Secondly, the survival missions don’t count towards this, which is hard to explain.

Thirdly, some really l33t players earn tons of honor easily, and have nothing to spend it on.

So I’ve been thinking about this a lot, and reading peoples views on it, and I’m still slightly on the fence about how to improve it. My gut instinct is that I should roll a whole bunch of other stuff into the current honor-unlock system. Right now, missions get unlocked by beating the previous mission, and when you unlock a race, you get all it’s ship hulls at once. I could easily make all this unlockable too, and could scale the current unlock prices to compensate for it.

That still gives me the eternal problem that some real hardcore players can unlock it easily, and there is a danger that casual players are stuck unable to unlock parts of the game that they have, after all, paid for.

Ideally, the game would find some cunning way to scale honor so that this doesn’t happen, effectively giving away some bonus honor to any players that get really stuck. OR, I could add some totally superflous crap that can be unlocked with excess honor by the hardcore (maybe slightly different ship hulls, with no gameplay implications, or something else visual, maybe an icon for their profile name on submitted challenges?)

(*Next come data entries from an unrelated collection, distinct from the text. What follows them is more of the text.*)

O 4.19 3.508 11.29
Si 6.251 6.745 11.459
O 2.875 5.504 11.755

A cell of the film after the reaction (28 Al, 3 H, 1 N, 70 O and 14 Si atoms), relaxed in r2SCAN+rVV10:
116
Lattice="10.8393 -0.0528 -0.0692 -0.0423 11.0346 0.3796 -0.0398 0.3741 11.6081" pbc="T T T"
Al 4.52 9.64 0.358
O 4.184 0.328 0.53
O 2.961 8.906 0.462
Si 4.249 4.384 0.701
O 5.63 5.192 0.705
O 6.842 7.509 0.748
O 7.443 0.533 0.837
Al 9.749 9.716 0.827
O 10.197 0.311 0.928
O 0.255 8.643 0.868
Si 0.581 3.871 1.251
O 1.96 3.07 1.447
Si 1.724 8.945 1.481
O 10.236 2.853 1.754
O 0.429 5.325 1.862
O 5.376 9.496 1.908
O 6.9 2.904 1.963
Al 6.878 8.628 2.008
O 8.568 9.197 2.04
Si 10.146 1.292 2.147
Si 7.212 1.37 2.141
O 4.264 3.88 2.298
O 1.58 10.279 2.354
O 2.06 7.717 2.672
Al 4.443 10.964 2.703
Al 0.614 6.649 2.927
O 6.05 0.616 3.044
O 8.672 1.224 3.006
Al 2.822 2.967 3.014
Al 5.955 3.858 3.045
O 3.24 1.233 3.054
O 0.157 0.875 3.55
O 6.68 5.303 3.549
O 10.187 7.429 3.597
O 7.2 7.894 3.648
H 0.255 3.751 3.654
Al 8.912 8.518 3.671
O 3.601 9.802 3.836
Al 1.861 11.116 3.832
O 4.759 7.035 3.931
N 1.154 3.446 4.021
Al 3.358 8.017 3.957
Si 6.28 6.648 4.291
O 5.698 2.801 4.445
H 0.924 2.591 4.535
O 1.205 5.934 4.539
Al 9.312 0.526 4.616
O 3.263 3.625 4.791
O 8.967 9.83 4.801
Al 6.035 0.924 4.855
H 0.569 6.386 5.137
Si 1.844 4.511 5.364
O 7.759 1.102 5.553
O 5.45 10.247 5.59
O 2.062 10.838 5.572
Si 4.579 3.113 5.725
O 2.978 8.22 5.691
Al 3.645 9.94 5.755
O 6.758 6.547 5.868
O 4.684 1.452 5.962
O 5.143 4.546 6.239
O 10.264 11.106 6.433
O 0.787 3.972 6.468
O 2.697 5.564 6.458
O 9.304 7.845 6.737
Al 9.146 9.634 6.655
O 7.46 9.44 7.022
Al 1.066 10.671 7.028
Al 2.185 7.435 7.145
Al 7.491 7.65 7.081
Al 6.562 4.965 7.218
Al 7.622 1.682 7.311
O 3.666 2.985 7.285
Al 5.761 9.865 7.331
O 7.235 3.355 7.374
Al 3.677 1.106 7.471
O 1.067 8.932 7.455
O 3.942 10.327 7.537
O 1.887 0.926 7.649
Al 3.734 4.723 7.676
O 6.304 0.384 7.846
O 0.678 6.508 7.797
O 5.76 8.111 7.905
Al 0.884 4.757 8.008
O 7.669 6.162 8.113
Al 10.491 7.905 8.112
O 8.855 1.063 8.375
O 5.151 5.555 8.418
O 3.292 7.388 8.485
O 9.728 9.643 8.452
Si 4.814 7.141 8.823
O 0.229 3.151 8.884
O 2.409 4.665 8.965
Al 1.191 1.652 9.096
O 4.243 1.181 9.262
O 9.479 4.822 9.3
Si 5.754 0.505 9.388
Si 8.582 6.154 9.481
O 9.58 7.373 9.537
Si 9.61 10.887 9.455
O 0.255 0.35 9.674
O 6.651 1.621 10.056
Si 10.127 3.587 10.063
O 2.171 2.324 10.389
O 5.246 7.289 10.369
O 5.481 10.159 10.545
Al 2.361 4.155 10.658
O 7.589 5.984 10.727
O 9.185 2.596 10.802
Al 8.103 1.266 10.914
Al 3.775 1.85 10.89
O 8.803 10.628 10.909
O 4.213 3.494 11.249
O 0.452 4.28 11.178
Si 6.324 6.708 11.431
O 2.911 5.492 11.72

A cell of the film with the gas or its products, at a minimum along the reaction's path (28 Al, 3 H, 1 N, 70 O and 14 Si atoms), relaxed in r2SCAN+rVV10:
116
Lattice="10.8917 -0.079 0.1171 -0.082 11.3773 -0.0126 0.1169 -0.006 10.499" pbc="T T T"
Si 7.959 9.804 0.116
Al 9.333 3.255 0.185
O 2.004 6.728 0.347
O 0.586 0.047 0.385
O 6.259 6.366 0.364
O 1.685 9.09 0.393
H 2.96 4.147 0.627
Al 0.358 7.762 0.555
O 8.336 8.26 0.629
O 10.783 2.555 0.809
O 5.243 0.732 0.893
H 1.368 4.435 0.883
Al 3.762 1.954 1.017
N 2.292 4.55 1.292
Si 0.855 10.207 1.295
O 4.081 7.634 1.388
O 7.21 10.585 1.363
O 8.616 4.141 1.475
O 2.035 1.998 1.556
O 10.451 9.098 1.567
Al 3.012 6.217 1.774
Si 6.569 0.59 1.854
O 7.435 1.939 1.885
O 4.584 5.217 1.899
O 10.441 6.647 1.956
Al 5.581 6.772 1.955
H 2.348 3.93 2.093
Si 0.599 2.505 2.168
Al 9.115 7.943 2.251
O 1.742 10.344 2.617
O 4.309 2.41 2.705
Si 7.798 3.409 2.655
O 7.064 7.452 2.74
O 0.534 3.948 2.931
O 10.788 1.279 3.122
O 6.506 4.241 3.102
Al 0.412 5.71 3.086
O 2.107 6.512 3.257
O 6.08 0.351 3.406
Al 4.819 3.997 3.451
O 4.986 6.903 3.928
O 9.141 8.58 3.853
O 8.66 3.088 3.967
Al 4.596 1.284 4.104
Si 6.384 7.691 4.22
Al 2.192 10.111 4.238
Al 9.601 1.71 4.262
O 5.983 9.286 4.444
O 8.578 0.349 4.625
O 3.545 4.79 4.625
O 3.631 11.181 4.569
O 10.57 5.944 4.699
Al 7.035 10.777 4.671
Al 3.253 6.703 4.779
O 2.301 2.186 4.897
O 5.158 2.73 5.006
O 3.192 8.734 5.002
O 0.788 10.333 5.255
O 7.438 7.329 5.397
Si 8.767 8.327 5.388
Al 4.604 9.958 5.483
O 10.507 1.412 5.793
Al 2.815 3.648 5.76
O 5.966 -0.03 5.932
O 8.202 9.763 5.936
Si 1.183 1.8 6.029
Si 0.092 6.668 5.97
O 1.704 6.956 6.065
Al 9.29 11.222 6.189
O 10.004 7.883 6.315
Al 5.506 3.471 6.546
O 4.074 6.751 6.552
O 1.226 3.326 6.725
O 6.04 5.08 6.818
Si 0.98 10.552 6.864
O 1.813 0.645 6.97
Al 2.963 8.216 6.993
O 4.511 9.294 7.101
O 3.85 3.468 7.202
O 10.553 5.558 7.264
Al 6.62 0.624 7.412
O 8.355 0.631 7.447
O 1.82 9.421 7.538
O 10.361 10.737 7.543
O 8.48 4.015 7.648
Si 5.171 6.168 7.623
O 6.43 2.395 7.658
Si 9.378 5.233 8.303
O 5.954 7.413 8.346
Al 0.735 3.491 8.474
Al 5.554 9.249 8.527
O 1.94 5.097 8.592
O 5.703 11.178 8.65
Si 7.565 3.131 8.652
Al 9.596 0.621 8.807
O 0.104 1.771 8.772
O 2.962 7.572 8.772
Al 3.438 3.908 8.899
O 8.512 6.408 8.873
O 4.579 5.348 8.985
Si 1.739 6.562 9.199
O 2.1 2.918 9.416
O 10.236 4.316 9.426
O 0.281 7.206 9.373
O 8.522 2.131 9.55
O 7.093 9.134 9.462
Al 7.342 7.318 9.726
O 6.895 4.014 9.767
O 4.447 9.507 9.932
O 9.068 10.804 9.956
Al 4.544 11.251 9.963
O 3.222 0.813 10.181
Al 1.425 1.467 10.211
O 4.397 3.353 10.437
Al 5.54 4.788 10.507
Al 3.316 8.314 10.476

Anyway, it’s not an easy decision.

Challenge Browser

I’ve decided to improve the challenge browser for the game before I release it. It looks a bit crap right now, and I’m currently thumbing through a bunch of server browser screenshots from other games to get inspiration.
So far my fave is this one: (overgrowth)
I wish I had a nice html style rendering UI that made this easy. Doing a whole game this size on your own is insane.